From the records below, please repeat exactly the line that has "SrNi2Sn (R-3m) by", the line that has "C12H16O2 (P21/c, no.", and every line between them, and nothing else.

▸ Saved data entries
+===+

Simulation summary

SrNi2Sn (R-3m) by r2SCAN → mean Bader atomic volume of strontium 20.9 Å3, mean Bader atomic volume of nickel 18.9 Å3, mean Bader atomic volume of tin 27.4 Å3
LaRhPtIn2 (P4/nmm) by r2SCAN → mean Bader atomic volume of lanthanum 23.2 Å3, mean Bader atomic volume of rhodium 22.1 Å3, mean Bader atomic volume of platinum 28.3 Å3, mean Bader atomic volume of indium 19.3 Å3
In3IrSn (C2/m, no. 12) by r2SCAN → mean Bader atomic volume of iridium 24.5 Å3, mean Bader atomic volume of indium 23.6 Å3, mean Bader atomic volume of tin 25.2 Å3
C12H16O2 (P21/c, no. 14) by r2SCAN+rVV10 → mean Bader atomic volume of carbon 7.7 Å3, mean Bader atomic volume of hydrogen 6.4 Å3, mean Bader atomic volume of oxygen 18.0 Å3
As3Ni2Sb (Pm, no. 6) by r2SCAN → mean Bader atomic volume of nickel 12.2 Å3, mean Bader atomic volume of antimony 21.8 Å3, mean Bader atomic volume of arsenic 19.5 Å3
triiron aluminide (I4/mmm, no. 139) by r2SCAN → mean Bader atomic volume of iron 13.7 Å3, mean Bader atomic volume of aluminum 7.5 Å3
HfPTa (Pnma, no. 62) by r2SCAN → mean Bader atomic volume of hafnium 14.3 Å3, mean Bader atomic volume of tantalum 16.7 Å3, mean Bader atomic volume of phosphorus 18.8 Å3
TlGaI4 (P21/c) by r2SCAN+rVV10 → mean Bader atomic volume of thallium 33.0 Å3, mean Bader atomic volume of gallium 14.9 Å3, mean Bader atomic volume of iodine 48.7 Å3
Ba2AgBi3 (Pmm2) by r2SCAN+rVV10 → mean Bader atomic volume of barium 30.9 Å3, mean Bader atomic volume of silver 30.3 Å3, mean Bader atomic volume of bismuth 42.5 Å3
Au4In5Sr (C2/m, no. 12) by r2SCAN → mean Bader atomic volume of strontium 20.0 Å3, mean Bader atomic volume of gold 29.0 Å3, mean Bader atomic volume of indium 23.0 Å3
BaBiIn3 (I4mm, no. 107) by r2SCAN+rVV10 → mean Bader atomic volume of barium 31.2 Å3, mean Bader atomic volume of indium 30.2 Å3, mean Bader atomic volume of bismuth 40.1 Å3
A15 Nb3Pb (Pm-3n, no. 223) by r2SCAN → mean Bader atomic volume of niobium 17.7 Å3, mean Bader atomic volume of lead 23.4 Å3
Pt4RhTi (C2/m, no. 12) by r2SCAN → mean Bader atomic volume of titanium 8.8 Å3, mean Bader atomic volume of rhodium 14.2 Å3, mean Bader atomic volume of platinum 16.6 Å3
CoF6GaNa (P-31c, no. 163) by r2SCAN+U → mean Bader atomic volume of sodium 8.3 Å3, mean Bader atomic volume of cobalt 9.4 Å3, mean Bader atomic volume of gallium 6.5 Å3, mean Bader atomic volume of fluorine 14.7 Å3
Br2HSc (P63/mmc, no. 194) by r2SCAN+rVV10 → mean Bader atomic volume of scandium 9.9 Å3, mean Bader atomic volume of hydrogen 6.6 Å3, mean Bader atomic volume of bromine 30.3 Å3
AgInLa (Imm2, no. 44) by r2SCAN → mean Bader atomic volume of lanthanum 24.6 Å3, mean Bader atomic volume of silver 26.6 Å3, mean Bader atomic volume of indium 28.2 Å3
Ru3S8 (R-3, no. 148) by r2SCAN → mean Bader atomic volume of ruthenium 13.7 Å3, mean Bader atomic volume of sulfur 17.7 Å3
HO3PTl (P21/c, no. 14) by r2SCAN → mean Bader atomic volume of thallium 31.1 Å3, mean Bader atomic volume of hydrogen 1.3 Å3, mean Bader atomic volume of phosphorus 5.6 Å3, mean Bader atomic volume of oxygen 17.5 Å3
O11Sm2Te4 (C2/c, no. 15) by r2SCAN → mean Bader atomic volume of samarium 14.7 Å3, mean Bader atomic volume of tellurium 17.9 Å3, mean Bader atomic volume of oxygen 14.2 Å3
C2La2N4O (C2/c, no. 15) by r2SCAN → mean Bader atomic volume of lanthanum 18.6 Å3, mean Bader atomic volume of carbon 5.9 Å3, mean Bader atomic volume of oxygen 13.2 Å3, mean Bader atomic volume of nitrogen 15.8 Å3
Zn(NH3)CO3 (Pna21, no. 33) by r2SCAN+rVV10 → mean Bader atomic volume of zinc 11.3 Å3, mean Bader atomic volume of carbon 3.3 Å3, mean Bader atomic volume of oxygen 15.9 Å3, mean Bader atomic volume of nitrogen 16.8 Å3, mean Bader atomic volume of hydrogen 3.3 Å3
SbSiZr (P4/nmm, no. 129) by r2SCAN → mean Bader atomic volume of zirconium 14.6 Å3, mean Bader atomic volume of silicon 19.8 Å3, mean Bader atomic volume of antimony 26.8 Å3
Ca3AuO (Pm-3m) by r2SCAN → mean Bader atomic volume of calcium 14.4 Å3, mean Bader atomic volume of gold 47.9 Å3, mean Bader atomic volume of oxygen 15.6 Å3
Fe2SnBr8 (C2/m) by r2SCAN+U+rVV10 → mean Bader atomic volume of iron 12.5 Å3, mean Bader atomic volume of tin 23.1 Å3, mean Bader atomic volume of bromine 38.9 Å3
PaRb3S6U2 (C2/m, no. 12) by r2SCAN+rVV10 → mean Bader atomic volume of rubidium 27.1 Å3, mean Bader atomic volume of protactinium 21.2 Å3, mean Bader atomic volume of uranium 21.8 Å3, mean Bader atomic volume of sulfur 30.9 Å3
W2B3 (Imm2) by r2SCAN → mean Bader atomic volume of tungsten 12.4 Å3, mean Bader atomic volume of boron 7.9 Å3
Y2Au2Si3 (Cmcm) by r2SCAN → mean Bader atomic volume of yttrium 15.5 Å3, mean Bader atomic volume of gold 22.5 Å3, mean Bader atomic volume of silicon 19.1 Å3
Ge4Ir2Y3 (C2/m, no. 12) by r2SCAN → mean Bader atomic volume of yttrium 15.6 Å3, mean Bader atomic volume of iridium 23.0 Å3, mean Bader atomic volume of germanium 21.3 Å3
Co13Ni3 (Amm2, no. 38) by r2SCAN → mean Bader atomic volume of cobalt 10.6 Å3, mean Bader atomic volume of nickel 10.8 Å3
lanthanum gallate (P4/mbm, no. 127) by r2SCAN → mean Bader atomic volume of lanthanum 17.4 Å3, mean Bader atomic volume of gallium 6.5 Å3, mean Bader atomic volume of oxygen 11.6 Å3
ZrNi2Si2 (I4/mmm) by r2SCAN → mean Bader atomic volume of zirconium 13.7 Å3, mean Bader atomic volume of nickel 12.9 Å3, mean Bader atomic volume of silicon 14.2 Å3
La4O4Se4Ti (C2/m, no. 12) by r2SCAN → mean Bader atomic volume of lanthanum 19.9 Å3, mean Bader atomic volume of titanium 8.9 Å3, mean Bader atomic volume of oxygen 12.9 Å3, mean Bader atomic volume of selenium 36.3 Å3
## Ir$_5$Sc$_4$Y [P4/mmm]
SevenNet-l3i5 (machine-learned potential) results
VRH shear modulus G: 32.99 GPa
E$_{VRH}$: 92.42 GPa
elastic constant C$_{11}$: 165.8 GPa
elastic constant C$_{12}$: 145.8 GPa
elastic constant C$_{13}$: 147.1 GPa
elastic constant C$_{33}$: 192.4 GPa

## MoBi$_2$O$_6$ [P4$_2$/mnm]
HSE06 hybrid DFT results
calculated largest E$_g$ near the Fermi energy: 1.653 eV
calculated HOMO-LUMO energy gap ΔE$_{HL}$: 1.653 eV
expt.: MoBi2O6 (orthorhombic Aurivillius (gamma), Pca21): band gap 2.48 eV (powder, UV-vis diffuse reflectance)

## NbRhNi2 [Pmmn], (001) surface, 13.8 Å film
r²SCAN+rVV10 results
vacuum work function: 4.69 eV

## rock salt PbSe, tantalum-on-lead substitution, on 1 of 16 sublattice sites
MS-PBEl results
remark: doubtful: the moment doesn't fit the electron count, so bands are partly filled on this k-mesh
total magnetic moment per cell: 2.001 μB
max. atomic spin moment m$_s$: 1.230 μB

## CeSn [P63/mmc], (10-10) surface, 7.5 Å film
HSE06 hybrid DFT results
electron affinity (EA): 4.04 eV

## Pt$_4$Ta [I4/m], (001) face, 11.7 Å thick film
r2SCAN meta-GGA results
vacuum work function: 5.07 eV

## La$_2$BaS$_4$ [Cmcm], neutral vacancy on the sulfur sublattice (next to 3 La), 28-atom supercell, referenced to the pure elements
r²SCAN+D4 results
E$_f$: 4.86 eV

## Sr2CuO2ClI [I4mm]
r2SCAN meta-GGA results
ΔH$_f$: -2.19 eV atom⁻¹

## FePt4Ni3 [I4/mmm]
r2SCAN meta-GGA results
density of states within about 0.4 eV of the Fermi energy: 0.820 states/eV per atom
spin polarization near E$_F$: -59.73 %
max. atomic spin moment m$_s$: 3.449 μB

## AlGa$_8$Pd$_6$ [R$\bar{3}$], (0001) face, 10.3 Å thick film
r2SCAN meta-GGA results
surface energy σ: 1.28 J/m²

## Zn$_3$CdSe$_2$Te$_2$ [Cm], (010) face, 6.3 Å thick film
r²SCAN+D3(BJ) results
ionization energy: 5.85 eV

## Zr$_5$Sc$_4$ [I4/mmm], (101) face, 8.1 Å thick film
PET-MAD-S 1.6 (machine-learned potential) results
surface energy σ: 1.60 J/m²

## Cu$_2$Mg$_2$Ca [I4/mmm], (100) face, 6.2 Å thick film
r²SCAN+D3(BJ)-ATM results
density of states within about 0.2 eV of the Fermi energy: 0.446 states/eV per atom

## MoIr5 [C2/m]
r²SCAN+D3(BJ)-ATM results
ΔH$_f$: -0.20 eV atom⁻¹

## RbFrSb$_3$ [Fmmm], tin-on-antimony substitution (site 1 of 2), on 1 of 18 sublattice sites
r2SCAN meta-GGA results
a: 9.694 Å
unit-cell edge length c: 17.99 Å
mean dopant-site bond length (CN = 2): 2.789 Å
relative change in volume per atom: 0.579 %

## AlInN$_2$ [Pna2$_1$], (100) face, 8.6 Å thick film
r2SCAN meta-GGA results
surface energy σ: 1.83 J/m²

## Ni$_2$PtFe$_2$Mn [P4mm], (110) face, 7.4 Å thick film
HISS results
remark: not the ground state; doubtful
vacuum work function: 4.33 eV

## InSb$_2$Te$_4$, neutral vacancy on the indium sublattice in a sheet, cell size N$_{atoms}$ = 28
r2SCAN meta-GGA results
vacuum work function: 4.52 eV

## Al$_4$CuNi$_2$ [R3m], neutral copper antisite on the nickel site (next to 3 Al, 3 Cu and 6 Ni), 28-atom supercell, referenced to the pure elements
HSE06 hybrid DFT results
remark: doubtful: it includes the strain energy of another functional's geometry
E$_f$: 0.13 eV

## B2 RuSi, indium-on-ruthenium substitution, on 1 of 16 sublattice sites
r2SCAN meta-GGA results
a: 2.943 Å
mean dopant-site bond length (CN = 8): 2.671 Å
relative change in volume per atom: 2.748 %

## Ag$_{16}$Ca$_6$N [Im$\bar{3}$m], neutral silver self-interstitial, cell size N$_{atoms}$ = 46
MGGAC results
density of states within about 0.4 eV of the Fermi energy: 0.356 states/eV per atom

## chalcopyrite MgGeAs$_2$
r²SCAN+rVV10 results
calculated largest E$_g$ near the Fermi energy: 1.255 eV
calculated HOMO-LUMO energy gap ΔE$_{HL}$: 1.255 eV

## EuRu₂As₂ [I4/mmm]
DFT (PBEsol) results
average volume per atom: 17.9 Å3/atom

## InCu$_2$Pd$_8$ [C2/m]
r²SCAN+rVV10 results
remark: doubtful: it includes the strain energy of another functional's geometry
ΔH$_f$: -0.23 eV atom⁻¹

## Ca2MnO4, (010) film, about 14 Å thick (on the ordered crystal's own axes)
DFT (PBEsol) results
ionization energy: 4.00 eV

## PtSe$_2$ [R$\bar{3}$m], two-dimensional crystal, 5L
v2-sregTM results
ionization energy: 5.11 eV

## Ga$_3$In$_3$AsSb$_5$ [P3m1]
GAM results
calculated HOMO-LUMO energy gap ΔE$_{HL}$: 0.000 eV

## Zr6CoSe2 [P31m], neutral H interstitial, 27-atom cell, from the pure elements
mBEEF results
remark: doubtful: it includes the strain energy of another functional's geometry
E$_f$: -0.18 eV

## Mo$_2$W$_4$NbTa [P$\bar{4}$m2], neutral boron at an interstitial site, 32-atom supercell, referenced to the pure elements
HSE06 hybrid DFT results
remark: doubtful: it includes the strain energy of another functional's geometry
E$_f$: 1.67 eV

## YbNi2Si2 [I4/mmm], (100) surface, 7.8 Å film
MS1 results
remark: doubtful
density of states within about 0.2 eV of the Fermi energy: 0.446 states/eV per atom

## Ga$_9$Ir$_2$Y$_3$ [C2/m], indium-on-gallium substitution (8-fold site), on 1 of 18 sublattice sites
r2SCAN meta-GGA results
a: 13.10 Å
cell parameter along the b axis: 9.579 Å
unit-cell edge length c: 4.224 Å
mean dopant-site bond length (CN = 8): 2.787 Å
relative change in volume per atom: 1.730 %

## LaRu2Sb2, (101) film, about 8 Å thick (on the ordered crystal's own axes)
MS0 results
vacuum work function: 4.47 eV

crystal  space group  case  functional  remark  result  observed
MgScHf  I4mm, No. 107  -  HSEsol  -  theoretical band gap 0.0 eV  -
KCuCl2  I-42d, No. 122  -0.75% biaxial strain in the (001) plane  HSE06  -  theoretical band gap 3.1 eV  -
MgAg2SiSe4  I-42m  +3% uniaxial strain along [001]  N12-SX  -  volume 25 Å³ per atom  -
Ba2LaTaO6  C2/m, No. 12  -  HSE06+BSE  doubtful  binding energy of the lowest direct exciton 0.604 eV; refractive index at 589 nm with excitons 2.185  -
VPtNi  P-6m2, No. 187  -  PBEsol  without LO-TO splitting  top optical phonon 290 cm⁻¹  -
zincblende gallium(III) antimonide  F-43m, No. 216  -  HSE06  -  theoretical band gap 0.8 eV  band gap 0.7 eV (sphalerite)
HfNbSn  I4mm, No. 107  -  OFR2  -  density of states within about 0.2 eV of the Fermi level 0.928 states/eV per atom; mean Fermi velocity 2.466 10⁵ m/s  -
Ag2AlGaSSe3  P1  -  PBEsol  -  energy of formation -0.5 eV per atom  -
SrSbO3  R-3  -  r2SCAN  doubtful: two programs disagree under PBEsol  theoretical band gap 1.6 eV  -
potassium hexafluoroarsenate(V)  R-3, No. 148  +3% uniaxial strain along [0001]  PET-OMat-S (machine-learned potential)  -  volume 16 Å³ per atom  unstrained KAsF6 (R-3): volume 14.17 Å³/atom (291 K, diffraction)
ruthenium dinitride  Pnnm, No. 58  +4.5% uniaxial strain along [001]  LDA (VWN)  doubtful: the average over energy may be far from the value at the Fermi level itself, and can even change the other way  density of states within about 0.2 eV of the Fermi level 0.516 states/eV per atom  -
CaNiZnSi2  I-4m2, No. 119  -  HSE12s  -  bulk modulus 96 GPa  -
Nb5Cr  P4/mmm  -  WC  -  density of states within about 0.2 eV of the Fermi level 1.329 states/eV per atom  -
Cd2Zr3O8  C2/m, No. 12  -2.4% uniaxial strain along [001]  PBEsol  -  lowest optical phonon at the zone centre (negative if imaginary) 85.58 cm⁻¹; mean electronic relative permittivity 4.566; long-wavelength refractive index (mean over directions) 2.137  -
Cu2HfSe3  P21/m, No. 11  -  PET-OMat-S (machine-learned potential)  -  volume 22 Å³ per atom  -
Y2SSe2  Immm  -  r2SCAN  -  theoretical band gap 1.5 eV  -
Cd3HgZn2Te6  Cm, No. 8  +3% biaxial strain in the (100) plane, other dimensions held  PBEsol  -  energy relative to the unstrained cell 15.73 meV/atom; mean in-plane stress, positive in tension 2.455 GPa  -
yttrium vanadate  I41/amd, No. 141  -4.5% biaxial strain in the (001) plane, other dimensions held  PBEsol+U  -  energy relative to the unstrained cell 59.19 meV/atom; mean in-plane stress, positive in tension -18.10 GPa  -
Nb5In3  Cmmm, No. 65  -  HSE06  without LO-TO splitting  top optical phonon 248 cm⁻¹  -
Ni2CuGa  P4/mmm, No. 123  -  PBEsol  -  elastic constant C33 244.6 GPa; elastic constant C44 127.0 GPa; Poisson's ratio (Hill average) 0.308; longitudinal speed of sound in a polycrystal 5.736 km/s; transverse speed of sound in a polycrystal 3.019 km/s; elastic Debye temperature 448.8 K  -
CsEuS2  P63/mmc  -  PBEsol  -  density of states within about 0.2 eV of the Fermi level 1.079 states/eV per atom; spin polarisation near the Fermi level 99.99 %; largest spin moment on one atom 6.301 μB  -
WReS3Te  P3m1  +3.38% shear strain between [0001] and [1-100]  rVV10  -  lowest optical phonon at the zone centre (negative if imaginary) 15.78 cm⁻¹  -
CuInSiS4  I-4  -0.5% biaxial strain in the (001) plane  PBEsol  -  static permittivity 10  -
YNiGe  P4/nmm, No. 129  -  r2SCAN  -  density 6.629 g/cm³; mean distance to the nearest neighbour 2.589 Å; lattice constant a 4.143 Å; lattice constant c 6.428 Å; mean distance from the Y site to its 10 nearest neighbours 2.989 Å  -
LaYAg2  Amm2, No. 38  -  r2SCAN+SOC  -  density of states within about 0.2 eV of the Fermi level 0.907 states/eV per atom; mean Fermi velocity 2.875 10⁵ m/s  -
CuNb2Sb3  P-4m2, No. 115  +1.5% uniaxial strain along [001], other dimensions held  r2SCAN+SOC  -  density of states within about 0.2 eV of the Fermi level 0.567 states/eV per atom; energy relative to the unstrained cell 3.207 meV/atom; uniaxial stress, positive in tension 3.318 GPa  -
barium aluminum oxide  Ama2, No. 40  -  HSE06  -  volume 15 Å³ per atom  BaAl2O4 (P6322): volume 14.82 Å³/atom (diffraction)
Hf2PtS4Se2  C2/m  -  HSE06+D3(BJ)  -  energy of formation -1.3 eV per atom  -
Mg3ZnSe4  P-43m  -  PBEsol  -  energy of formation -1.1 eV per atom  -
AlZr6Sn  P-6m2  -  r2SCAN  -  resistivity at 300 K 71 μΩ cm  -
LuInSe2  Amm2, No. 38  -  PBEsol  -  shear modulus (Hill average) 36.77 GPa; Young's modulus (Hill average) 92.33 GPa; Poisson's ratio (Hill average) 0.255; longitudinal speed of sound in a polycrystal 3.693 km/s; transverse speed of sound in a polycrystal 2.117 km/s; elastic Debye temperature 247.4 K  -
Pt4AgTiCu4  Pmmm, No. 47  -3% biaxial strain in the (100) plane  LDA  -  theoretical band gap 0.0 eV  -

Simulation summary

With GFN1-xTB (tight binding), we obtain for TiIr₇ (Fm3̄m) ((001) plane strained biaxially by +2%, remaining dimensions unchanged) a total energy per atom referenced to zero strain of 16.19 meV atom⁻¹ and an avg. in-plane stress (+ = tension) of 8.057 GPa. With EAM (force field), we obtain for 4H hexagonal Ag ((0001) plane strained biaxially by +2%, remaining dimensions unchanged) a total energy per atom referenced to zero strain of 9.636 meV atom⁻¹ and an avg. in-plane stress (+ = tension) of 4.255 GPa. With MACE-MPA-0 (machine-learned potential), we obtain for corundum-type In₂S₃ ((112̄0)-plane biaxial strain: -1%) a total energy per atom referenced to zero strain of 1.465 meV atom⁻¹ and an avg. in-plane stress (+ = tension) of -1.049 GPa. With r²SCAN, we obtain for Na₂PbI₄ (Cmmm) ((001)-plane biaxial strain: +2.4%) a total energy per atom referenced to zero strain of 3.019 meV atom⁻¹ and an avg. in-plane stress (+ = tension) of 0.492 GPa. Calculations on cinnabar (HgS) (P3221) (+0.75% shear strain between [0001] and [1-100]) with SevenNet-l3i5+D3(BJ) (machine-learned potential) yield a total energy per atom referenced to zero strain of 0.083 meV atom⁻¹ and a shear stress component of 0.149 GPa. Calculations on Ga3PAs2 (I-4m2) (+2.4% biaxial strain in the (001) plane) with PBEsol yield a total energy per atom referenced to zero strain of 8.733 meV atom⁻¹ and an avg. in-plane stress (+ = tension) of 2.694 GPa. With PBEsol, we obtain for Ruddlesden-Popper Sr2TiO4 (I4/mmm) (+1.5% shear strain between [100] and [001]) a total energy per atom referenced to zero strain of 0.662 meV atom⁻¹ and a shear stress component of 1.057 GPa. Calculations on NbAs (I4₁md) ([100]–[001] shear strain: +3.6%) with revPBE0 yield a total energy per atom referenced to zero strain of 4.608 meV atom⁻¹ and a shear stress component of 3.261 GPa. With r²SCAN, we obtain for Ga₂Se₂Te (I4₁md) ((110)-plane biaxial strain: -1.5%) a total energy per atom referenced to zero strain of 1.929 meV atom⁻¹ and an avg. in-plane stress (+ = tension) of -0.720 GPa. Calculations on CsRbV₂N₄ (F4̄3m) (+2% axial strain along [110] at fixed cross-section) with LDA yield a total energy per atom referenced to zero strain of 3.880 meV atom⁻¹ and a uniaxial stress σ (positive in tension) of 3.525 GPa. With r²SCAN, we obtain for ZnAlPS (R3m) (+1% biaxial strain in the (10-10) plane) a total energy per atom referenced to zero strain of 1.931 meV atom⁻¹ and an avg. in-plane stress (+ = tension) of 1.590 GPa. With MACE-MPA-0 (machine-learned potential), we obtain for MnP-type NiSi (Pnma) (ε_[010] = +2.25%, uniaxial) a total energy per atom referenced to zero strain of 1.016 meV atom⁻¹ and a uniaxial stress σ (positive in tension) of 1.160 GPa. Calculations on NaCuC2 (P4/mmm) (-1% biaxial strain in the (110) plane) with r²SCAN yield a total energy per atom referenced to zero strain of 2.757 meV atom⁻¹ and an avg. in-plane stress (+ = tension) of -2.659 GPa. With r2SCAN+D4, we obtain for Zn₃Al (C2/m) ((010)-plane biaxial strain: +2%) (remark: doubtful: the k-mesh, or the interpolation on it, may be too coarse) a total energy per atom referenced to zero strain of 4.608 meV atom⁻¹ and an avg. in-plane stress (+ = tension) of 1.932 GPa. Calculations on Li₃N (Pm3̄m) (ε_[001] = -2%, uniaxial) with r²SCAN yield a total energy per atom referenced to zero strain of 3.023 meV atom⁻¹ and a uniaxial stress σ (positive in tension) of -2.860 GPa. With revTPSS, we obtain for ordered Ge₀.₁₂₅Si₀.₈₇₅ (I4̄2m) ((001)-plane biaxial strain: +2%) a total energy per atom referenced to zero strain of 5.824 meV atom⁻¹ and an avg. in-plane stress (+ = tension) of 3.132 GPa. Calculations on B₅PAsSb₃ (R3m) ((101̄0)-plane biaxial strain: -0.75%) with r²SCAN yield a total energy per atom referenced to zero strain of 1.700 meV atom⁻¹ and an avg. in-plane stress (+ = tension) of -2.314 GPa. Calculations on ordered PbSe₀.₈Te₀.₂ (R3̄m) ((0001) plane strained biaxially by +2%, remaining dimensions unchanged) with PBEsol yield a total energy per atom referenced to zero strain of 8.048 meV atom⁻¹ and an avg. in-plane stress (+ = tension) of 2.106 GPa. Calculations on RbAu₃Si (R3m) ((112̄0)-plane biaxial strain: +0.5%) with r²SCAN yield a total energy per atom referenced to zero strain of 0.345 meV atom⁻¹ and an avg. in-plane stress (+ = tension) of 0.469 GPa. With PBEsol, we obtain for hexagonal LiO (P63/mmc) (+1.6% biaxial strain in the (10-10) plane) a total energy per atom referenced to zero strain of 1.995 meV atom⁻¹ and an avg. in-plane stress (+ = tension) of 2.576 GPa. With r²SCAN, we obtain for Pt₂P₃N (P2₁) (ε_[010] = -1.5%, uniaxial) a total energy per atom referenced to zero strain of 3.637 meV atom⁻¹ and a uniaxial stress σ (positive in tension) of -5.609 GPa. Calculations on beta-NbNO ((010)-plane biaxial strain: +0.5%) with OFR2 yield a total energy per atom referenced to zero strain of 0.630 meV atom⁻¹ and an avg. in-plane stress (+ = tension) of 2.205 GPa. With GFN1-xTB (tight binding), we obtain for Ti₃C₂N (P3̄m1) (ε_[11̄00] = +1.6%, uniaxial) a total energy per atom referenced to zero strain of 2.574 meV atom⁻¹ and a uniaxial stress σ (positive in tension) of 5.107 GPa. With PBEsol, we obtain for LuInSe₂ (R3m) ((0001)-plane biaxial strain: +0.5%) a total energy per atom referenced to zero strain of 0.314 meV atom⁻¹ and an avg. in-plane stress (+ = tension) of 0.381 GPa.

+===+

▸ Task result
SrNi2Sn (R-3m) by r2SCAN → mean Bader atomic volume of strontium 20.9 Å3, mean Bader atomic volume of nickel 18.9 Å3, mean Bader atomic volume of tin 27.4 Å3
LaRhPtIn2 (P4/nmm) by r2SCAN → mean Bader atomic volume of lanthanum 23.2 Å3, mean Bader atomic volume of rhodium 22.1 Å3, mean Bader atomic volume of platinum 28.3 Å3, mean Bader atomic volume of indium 19.3 Å3
In3IrSn (C2/m, no. 12) by r2SCAN → mean Bader atomic volume of iridium 24.5 Å3, mean Bader atomic volume of indium 23.6 Å3, mean Bader atomic volume of tin 25.2 Å3
C12H16O2 (P21/c, no. 14) by r2SCAN+rVV10 → mean Bader atomic volume of carbon 7.7 Å3, mean Bader atomic volume of hydrogen 6.4 Å3, mean Bader atomic volume of oxygen 18.0 Å3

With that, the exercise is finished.